You are viewing a plain text version of this content. The canonical link for it is here.
Posted to user@nutch.apache.org by Doğacan Güney <do...@gmail.com> on 2008/10/01 09:49:31 UTC

Re: Ignoring a url in the crawl

On Mon, Sep 29, 2008 at 9:17 PM, sangeet <sr...@gmail.com> wrote:
>
> I'm having a hard time trying to avoid crawling a particular url.
> In regex-urlfilter.txt I added the following to ignore it.
> -^http://([a-z0-9]*\.)*bhejacry.com/forums/
>
> This url is not in the list in my urls directory. I also have
> 'db.ignore.external.links' set to 'true'.
>
> However, I still see the following during the crawl
>
> fetching
> http://www.bhejacry.com/forums/memberlist.php?mode=viewprofile&u=2774
> fetching http://www.bhejacry.com/forums/memberlist.php?mode=viewprofile&u=96
>
> How do I ignore these urls?

Try running
bin/nutch plugin urlfilter-regex org.apache.nutch.urlfilter.regex.RegexURLFilter

Then simply type your url.
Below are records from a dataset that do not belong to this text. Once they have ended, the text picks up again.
Calculated properties

Task: estimate the r2SCAN result for In₆P₅N (P31m, No. 157) (at the lattice parameters of In₆As₅N).
Answer: calculated bandgap 0.00 eV

Task: estimate the MACE-MPA-0 (machine-learned potential) result for PbZnSSe (Pmm2, No. 25).
Answer: lowest zone-center optical phonon frequency (negative if imaginary) 44.64 1/cm

Task: estimate the rSCAN result for V3S4 (P63/m).
Answer: density of states N(E) averaged over approximately EF ± 0.4 eV 0.506 states/eV per atom

Task: estimate the rev-vdW-DF2 result for WMoS₂Se₂ (P6̄m2, No. 187) (biaxial ε∥ = +3%, (0001) plane).
Answer: atomic volume 20.4 Å3/atom

Task: estimate the GW (G0W0 from PBE) result for InAl₃As₄ (Pm, No. 6).
Answer: calculated bandgap 1.77 eV

Task: estimate the MACE-MPA-0 (machine-learned potential) result for CdGaS₂Cl (P2/m, No. 10) (remark: doubtful: the cell is unstable against strain in DFT).
Answer: GH 16.91 GPa, Young's modulus E in the Hill approximation 44.86 GPa, Poisson's ratio (Voigt–Reuss–Hill average) 0.326, polycrystalline longitudinal sound velocity 4.128 km/s, polycrystalline transverse sound velocity 2.097 km/s and elastic-constant Debye temperature TD 241.5 K

Task: estimate the LDA result for HgCdSeTe (P3m1, No. 156).
Answer: bulk modulus K 58 GPa

Q: What does PBE give for Cr₂SeTe (P3̄m1, No. 164)?
A: The magnetic moment is 1.94 μ_B/atom.

Q: What does SevenNet-l3i5 (machine-learned potential) give for Fe8Co7Pt (P4/mmm)?
A: The bulk modulus K is 102 GPa.

Q: What does PBE give for ScTaB4 (Pmmm)?
A: The formation energy is -0.90 eV/atom.

Q: What does vdW-DF-cx give for KNaNiF₄ (I4mm, No. 107)?
A: The magnetic moment is 0.29 μ_B/atom.

Q: What does r2SCAN give for CuZr (Cm) (+0.8% uniaxial strain along [100])?
A: The calculated bandgap is 0.00 eV.

Q: What does PBEsol give for MgInCH (P4/mmm, No. 123)?
A: The mass per unit volume is 5.032 g cm⁻³, the average nearest-neighbor distance is 2.196 angstrom, the lattice constant a is 3.381 angstrom, the c is 4.391 angstrom and the mean distance d_avg of the 6 nearest atoms from the In site is 2.326 angstrom.

Task: estimate the PBE result for a sheet of InGaSSe.
Answer: VBM depth below vacuum 5.91 eV

Task: estimate the GW (G0W0 from PBE) result for Y₂SSe₂ (P6̄m2, No. 187).
Answer: calculated direct band gap 2.844 eV

Q: What does WC give for YS (Fm3̄m, No. 225) (at the lattice parameters of ScS)?
A: The calculated bandgap is 0.00 eV.
In experiments on unstrained YS (Fm-3m), the band gap is 0 eV (a metal, no gap).

Q: What does MACE-MPA-0 (machine-learned potential) give for IrPt7Si8 (Pm)?
A: The GH is 71.95 GPa, the Young's modulus E in the Hill approximation is 192.7 GPa, the Poisson's ratio (Voigt–Reuss–Hill average) is 0.339, the polycrystalline longitudinal sound velocity is 4.908 km/s, the polycrystalline transverse sound velocity is 2.424 km/s and the elastic-constant Debye temperature TD is 327.7 K.

Task: estimate the PBE+D3(BJ) result for Hf₂TiSe₆ (P3̄m1, No. 164) (biaxial ε∥ = +2.4%, (112̄0) plane).
Answer: lattice strain perpendicular to the (112̄0) planes -0.611 %

Task: estimate the WC result for V4AlC3 MAX phase (P63/mmc) (+3% biaxial strain in the (0001) plane).
Answer: density of states N(E) averaged over approximately EF ± 0.4 eV 0.500 states/eV per atom

Task: estimate the PBE+D3 result for T′-La2CuO4 (I4/mmm) (+1.5% uniaxial strain along [100]).
Answer: strain energy Es 1.392 meV per atom and stress along the uniaxial loading direction (positive for tension) 2.128 GPa

Q: What does PBE give for rhombohedral CsGeBr₃ (biaxial ε∥ = +1%, (0001) plane)?
A: The lattice constant a is 8.126 angstrom, the c is 10.27 angstrom, the mass per unit volume is 3.776 g cm⁻³, the average nearest-neighbor distance is 2.866 angstrom, the minimum first-shell distance around Ge is 2.566 angstrom and the distance from germanium to the furthest atom in its first coordination sphere is 2.566 angstrom.
In the lab, unstrained CsGeBr3 (R3m) shows a = 7.905, c = 9.976 Å (powder X-ray diffraction).

Q: What does PBE give for LiBiSn₂O₆ (P4/mmm, No. 123)?
A: The GH is 67.27 GPa, the Young's modulus E in the Hill approximation is 175.0 GPa, the elastic stiffness c11 is 266.1 GPa, the elastic stiffness c12 is 71.71 GPa and the elastic stiffness c13 is 93.06 GPa.

Task: estimate the PET-OMat-S (machine-learned potential) result for LiInHf₂O₆ (Pmm2, No. 25) (under 12 GPa).
Answer: atomic volume 12.6 Å3/atom

Q: What does PBE give for CoAs (P63/mmc)?
A: The ρ0 × λ (∥ c) is 10.06 10⁻¹⁶ Ω m².

Task: estimate the AM05 result for Pd3Sn2Sb2 (Cm).
Answer: calculated bandgap 0.00 eV

Task: estimate the LDA result for Cr₃SnP (P4̄2₁m, No. 113) (remark: doubtful: it includes the strain energy of another functional's geometry).
Answer: formation energy 0.16 eV/atom

Q: What does SevenNet-l3i5 (machine-learned potential) give for HfTiN2 (C2/m)?
A: The bulk modulus K is 275 GPa.

Task: estimate the GFN1-xTB (tight binding) result for wurtzite BP.
Answer: atomic volume 12.0 Å3/atom
In experiments on BP (F-43m), the volume is 11.77 Å³/atom (diffraction).

Q: What does r2SCAN give for delafossite CuTaN2 (R-3m) (+2.4% biaxial strain in the (0001) plane)?
A: The lattice strain perpendicular to the (0001) planes is -1.225 %.

Task: estimate the PBE result for Sr₂CP₂Cl₂ (C2/m, No. 12).
Answer: lattice constant a 8.758 angstrom, b-axis lattice constant 5.222 angstrom, c 8.775 angstrom, mass per unit volume 2.748 g cm⁻³, average nearest-neighbor distance 2.379 angstrom and interaxial angle β in the conventional cell 105.5 degrees

Task: estimate the CHGNet 0.3.0 (machine-learned potential) result for CdHgNi₄O₈ (F4̄3m, No. 216).
Answer: lowest zone-center optical phonon frequency (negative if imaginary) 65.90 1/cm

Task: estimate the PET-OMat-S (machine-learned potential) result for CdI2-type FeCl₂ (input structure in space group C2/m) (remark: doubtful: it includes the strain energy of another functional's geometry).
Answer: energy difference ΔE with respect to the R3̄m phase 0.86 meV per atom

{"formula": "Ti3P-type Nb3Si", "sg": "P42/n", "case": "F interstitial", "xc": "r²SCAN", "single-atom fluorine binding energy in the host [eV]": 1.57, "lattice volume expansion due to a single fluorine interstitial [Å3]": 10.6, "change in total magnetic moment of the cell on adding one F atom [μ_B]": 0.00}
{"formula": "TiNiP", "sg": "Pnma", "case": "interstitial F", "xc": "r²SCAN", "single-atom fluorine binding energy in the host [eV]": -0.08, "lattice volume expansion due to a single fluorine interstitial [Å3]": 12.3, "change in total magnetic moment of the cell on adding one F atom [μ_B]": 0.00}
{"formula": "Zr7O8N4", "sg": "P1", "case": "F interstitial", "xc": "r²SCAN", "single-atom fluorine binding energy in the host [eV]": 1.95, "lattice volume expansion due to a single fluorine interstitial [Å3]": 4.4, "change in total magnetic moment of the cell on adding one F atom [μ_B]": 1}
{"formula": "Ti5Ge4", "sg": "Pnma", "case": "interstitial F", "xc": "r²SCAN", "single-atom fluorine binding energy in the host [eV]": 2.11, "lattice volume expansion due to a single fluorine interstitial [Å3]": 9.3, "change in total magnetic moment of the cell on adding one F atom [μ_B]": 0.00}
{"formula": "Hf3GeN", "sg": "Cmcm", "case": "F interstitial", "xc": "r²SCAN", "single-atom fluorine binding energy in the host [eV]": 2.96, "lattice volume expansion due to a single fluorine interstitial [Å3]": 7.5, "change in total magnetic moment of the cell on adding one F atom [μ_B]": 0.00}
{"formula": "Cd2ZnTe2Se", "sg": "Cmc21", "case": "F interstitial", "xc": "r2SCAN+rVV10", "remark": "may include the filling of a band", "single-atom fluorine binding energy in the host [eV]": 1.98}
{"formula": "Zr4InN2", "sg": "Cmcm", "case": "interstitial F", "xc": "r²SCAN", "single-atom fluorine binding energy in the host [eV]": 3.03, "lattice volume expansion due to a single fluorine interstitial [Å3]": 7.3, "change in total magnetic moment of the cell on adding one F atom [μ_B]": 0.00}
{"formula": "Zr5RuSb2", "sg": "Pbcn", "case": "F interstitial", "xc": "PBEsol", "single-atom fluorine binding energy in the host [eV]": 3.75, "lattice volume expansion due to a single fluorine interstitial [Å3]": 10.2, "change in total magnetic moment of the cell on adding one F atom [μ_B]": 0.00}
{"formula": "Hf3GaC", "sg": "Cmcm", "case": "F interstitial", "xc": "r²SCAN", "single-atom fluorine binding energy in the host [eV]": 3.41, "lattice volume expansion due to a single fluorine interstitial [Å3]": 6.7, "change in total magnetic moment of the cell on adding one F atom [μ_B]": 0.00}
{"formula": "LaNi2ZnAl4", "sg": "Immm", "case": "F interstitial", "xc": "r²SCAN", "single-atom fluorine binding energy in the host [eV]": 3.82, "lattice volume expansion due to a single fluorine interstitial [Å3]": 10.9, "change in total magnetic moment of the cell on adding one F atom [μ_B]": 0.00}
{"formula": "ordered Cd0.5Zn0.5Te", "sg": "I-42d", "case": "F interstitial", "xc": "r2SCAN+rVV10", "remark": "may include the filling of a band", "single-atom fluorine binding energy in the host [eV]": 1.99}
{"formula": "Dy2FeN3", "sg": "Immm", "case": "F interstitial", "xc": "PBEsol", "remark": "with one N atom pushed out of its site, may include the filling of a band", "single-atom fluorine binding energy in the host [eV]": 1.43}
{"formula": "TaTe4", "sg": "P4/mcc", "case": "interstitial F", "xc": "r2SCAN+rVV10", "single-atom fluorine binding energy in the host [eV]": 2.76, "lattice volume expansion due to a single fluorine interstitial [Å3]": 3.6, "change in total magnetic moment of the cell on adding one F atom [μ_B]": 0.00}
{"formula": "IrSi64", "sg": "R-3m", "case": "F interstitial", "xc": "r²SCAN", "single-atom fluorine binding energy in the host [eV]": 2.97, "lattice volume expansion due to a single fluorine interstitial [Å3]": 9.3, "change in total magnetic moment of the cell on adding one F atom [μ_B]": 0.00}
{"formula": "ZrTi4N", "sg": "C2/c", "case": "F interstitial", "xc": "r²SCAN", "single-atom fluorine binding energy in the host [eV]": 3.97, "lattice volume expansion due to a single fluorine interstitial [Å3]": 4.1, "change in total magnetic moment of the cell on adding one F atom [μ_B]": 0.00}
{"formula": "HfNbC", "sg": "Pmn21", "case": "F interstitial", "xc": "r²SCAN", "single-atom fluorine binding energy in the host [eV]": 2.82, "lattice volume expansion due to a single fluorine interstitial [Å3]": 2.4, "change in total magnetic moment of the cell on adding one F atom [μ_B]": 0.00}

Formula & Symmetry & System & Functional & Remark & Result & expt. \\
\hline
VFe2Pt2 & C2/m & - & SevenNet-l3i5 (machine-learned potential) & doubtful: it relaxed to a cell whose proportions differ from the given one's by over 8% & lowest Γ-point phonon frequency excluding acoustic modes (imaginary reported as negative) 116.9 cm-1 & - \\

If a url is filtered, it will be output
back with a "-" at the beginning.

(You will need the patch from NUTCH-654 . Or wait a couple of hours
and I will commit it)

> --
> View this message in context: http://www.nabble.com/Ignoring-a-url-in-the-crawl-tp19729031p19729031.html
> Sent from the Nutch - User mailing list archive at Nabble.com.
>
>



-- 
Doğacan Güney